From this detailed analysis, the browsers that appeared most suitable were:

Grail is a fairly nice browser. It currently only runs on Unix, but because it is written in Python it should be possible to port to Windows quite easily. Grail supports HTML 2.0, and allows the execution of Python applets. The Grail browser can be extended via downloadable modules. Unfortunately Grail sources are not readily available, and it seems unlikely they will ever become very widely available. While it might be possible for us to obtain the Grail sources for this project, doing so is unlikely to yield any long term benefits. It also isn't clear how easy it would be to support multibyte characters in Grail.

Only the Unix sources for Mosaic are available. The Windows sources are not widely available. The X sources would be sufficient for a demo browser, but they are quite a bit out of date with respect to the latest Windows sources. The Mosaic sources are also fairly large and cumbersome, and are not freely available. Using Mosaic would require us to use Motif, which could also potentially complicate things. We do have the option of using Mosaic as a demo browser, but it seems unlikely we would gain anything useful from the process.

HotJava is quite good. Unfortunately the code base currently appears rather fragile, and so using it is a slightly risky proposition.

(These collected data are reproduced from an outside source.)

First-principles data

HSE06 gives TaIr in Cmcm, no. 63 a lowest q = 0 optical phonon frequency ν_opt (minus sign if imaginary) of 116.5 cm^-1.
r2SCAN+SOC gives MgV2Rh3 in P4/mmm, no. 123 a magnetic moment of 0.34 μB/atom.
HSE06 gives HgZnS2 in P3m1, no. 156 a lowest q = 0 optical phonon frequency ν_opt (minus sign if imaginary) of 24.59 cm^-1.
HSE06 gives Ti2GeC MAX phase in P63/mmc, no. 194 a cell volume per atom of 13.1 Å³/atom.
r2SCAN+D3(BJ)-ATM gives Cs4BeP2 in R-3m, no. 166 (remark: without LO-TO splitting) a highest optical phonon frequency at Γ of 867 cm^-1.
LAK predicts that PtIn2 in Fm-3m, no. 225 (-1.2% biaxial strain in the (111) plane) has a DOS within ~0.2 eV of E_F of 0.378 states/eV per atom, a mean Fermi velocity ⟨v_F⟩ of 11.45 10⁵ m/s, an energy difference ΔE with respect to the unstrained lattice of 2.298 meV per atom and a ⟨σ_∥⟩ (tension positive) of -1.309 GPa.
MACE-MPA-0 (machine-learned potential) predicts that Ag7Cu in Fm-3m, no. 225 has a polycrystalline P-wave velocity of 3.557 km/s, a S-wave velocity of the polycrystalline material of 1.688 km/s and a Debye temperature from elastic constants of 218.3 K.
AM05 predicts that Ba2SrCa in P4mm, no. 99 has a DOS within ~0.2 eV of E_F of 1.093 states/eV per atom, a mean Fermi velocity ⟨v_F⟩ of 2.561 10⁵ m/s, a directionally averaged bare plasma frequency of 2.065 eV, a free-carrier plasma energy in the ab plane of 2.036 eV, a ρ_0λ averaged over transport directions of 35.38 10⁻¹⁶ Ω m² and a resistivity–mean free path product in the basal plane of 35.53 10⁻¹⁶ Ω m².
MACE-MPA-0 (machine-learned potential) predicts that B2 PdAl in Pm-3m, no. 221 (+1.12% shear strain between [110] and [001]) has a lowest q = 0 optical phonon frequency ν_opt (minus sign if imaginary) of 202.9 cm^-1.
PBEsol gives half-Heusler TiIrSb in F-43m (+2.4% uniaxial strain along [110]) an energy difference ΔE with respect to the unstrained lattice of 6.019 meV per atom and a uniaxial stress σ (positive in tension) of 4.423 GPa.
r2SCAN predicts that MnOs2Al3 in Cmmm, no. 65 has an E_f of -0.48 eV atom⁻¹.
r2SCAN gives Hf6CuAg5 in Cmm2, no. 35 a cell volume per atom of 18.9 Å³/atom.
r2SCAN gives Ta2HfAsP2 in Amm2, no. 38 (on the lattice of Ta2NbAsP2) a mean NN distance of 2.544 Å and an average distance from the Hf site to its 6 nearest neighbors of 2.602 Å.
SevenNet-l3i5 (machine-learned potential) predicts that LuAl in Pm-3m, no. 221 has a compression modulus of 68 GPa.
PBEsol gives Li2InGaS3Se in P1, no. 1 a calculated bandgap of 2.31 eV.
EAM (force field) gives Zr3Ag3Cu2 in P-62m, no. 189 (remark: doubtful: it relaxed to a cell whose proportions differ from the given one's by over 8%; without LO-TO splitting) a highest optical phonon frequency at Γ of 241 cm^-1.
MACE-MPA-0 (machine-learned potential) gives RhCuTe4 in P2/m, no. 10 (at 4 GPa) a cell volume per atom of 23.3 Å³/atom.
r2SCAN gives CuPt-ordered Ga2PAs in R3m, no. 160 a cell volume per atom of 21.4 Å³/atom.
HSE06 gives Pd5In in R32 an E_f of -0.44 eV atom⁻¹.
LDA predicts that MgCuF4 in P21/c (remark: doubtful: it includes the strain energy of another functional's geometry) has an E_f of -2.72 eV atom⁻¹.
r2SCAN+D3(BJ) gives C2BiSbO6 in R3m, no. 160 an effective mass of electrons of 0.40 m_e.
r2SCAN gives SrLaAg2Ga2 in P-3m1, no. 164 a DOS within ~0.2 eV of E_F of 0.893 states/eV per atom.
HSE06 predicts that MgZn2S3 in Imm2, no. 44 has a calculated smallest valence-to-conduction band gap at the same k-point of 3.707 eV.
r2SCAN predicts that CaZr2Ir2 in I4/mmm, no. 139 (+1.5% biaxial strain in the (001) plane) has a cell volume per atom of 22.7 Å³/atom.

Sun released a version of HotJava that works with the Alpha version of the Java Developers Kit. Since then a new version of the developers kit has been released the new JDK that is compatible with the version of Java in Netscape, but incompatible with the version used by HotJava. Internally Sun has a version of HotJava running under the Beta JDK, but it has not yet been released. What might be required to support multibyte strings in HotJava hasn't been examined.

Arena offers a solid implementation of the HTML 3.0 standard. Arena is written in C and makes use of Xlib to do graphics. Unfortunately the Arena sources are not of a very high quality. Arena is not portable to platforms other than Unix. It should be quite easy to modify Arena to render multibyte strings provided suitable fonts are available.

The SurfIt! sources are currently fairly fragile. SurfIt! will only work with a particular version of Tcl and Tk, and it requires changes to Tcl and 3 additional software packages. In time SurfIt! might evolve into a really good browser, but right now using SurfIt! is not without some risk. SurfIt! has the advantages of already supporting Tcl applets. There exist a set of patches to Tcl/Tk for dealing with Kanji text. One of the main advantages SurfIt! has to offer is it would make it almost trivial to port the resulting system to windows. The Tk windowing system is also well tried, tested, and robust. Modifying SurfIt! might be a useful experience since we will then be in a better position to assess its suitability for other projects. Some of the other options would limit what we could do with the resulting code.

Conclusion

For the above reasons SurfIt! is recommended as the browser to be used for demonstration purposes in the CSK project.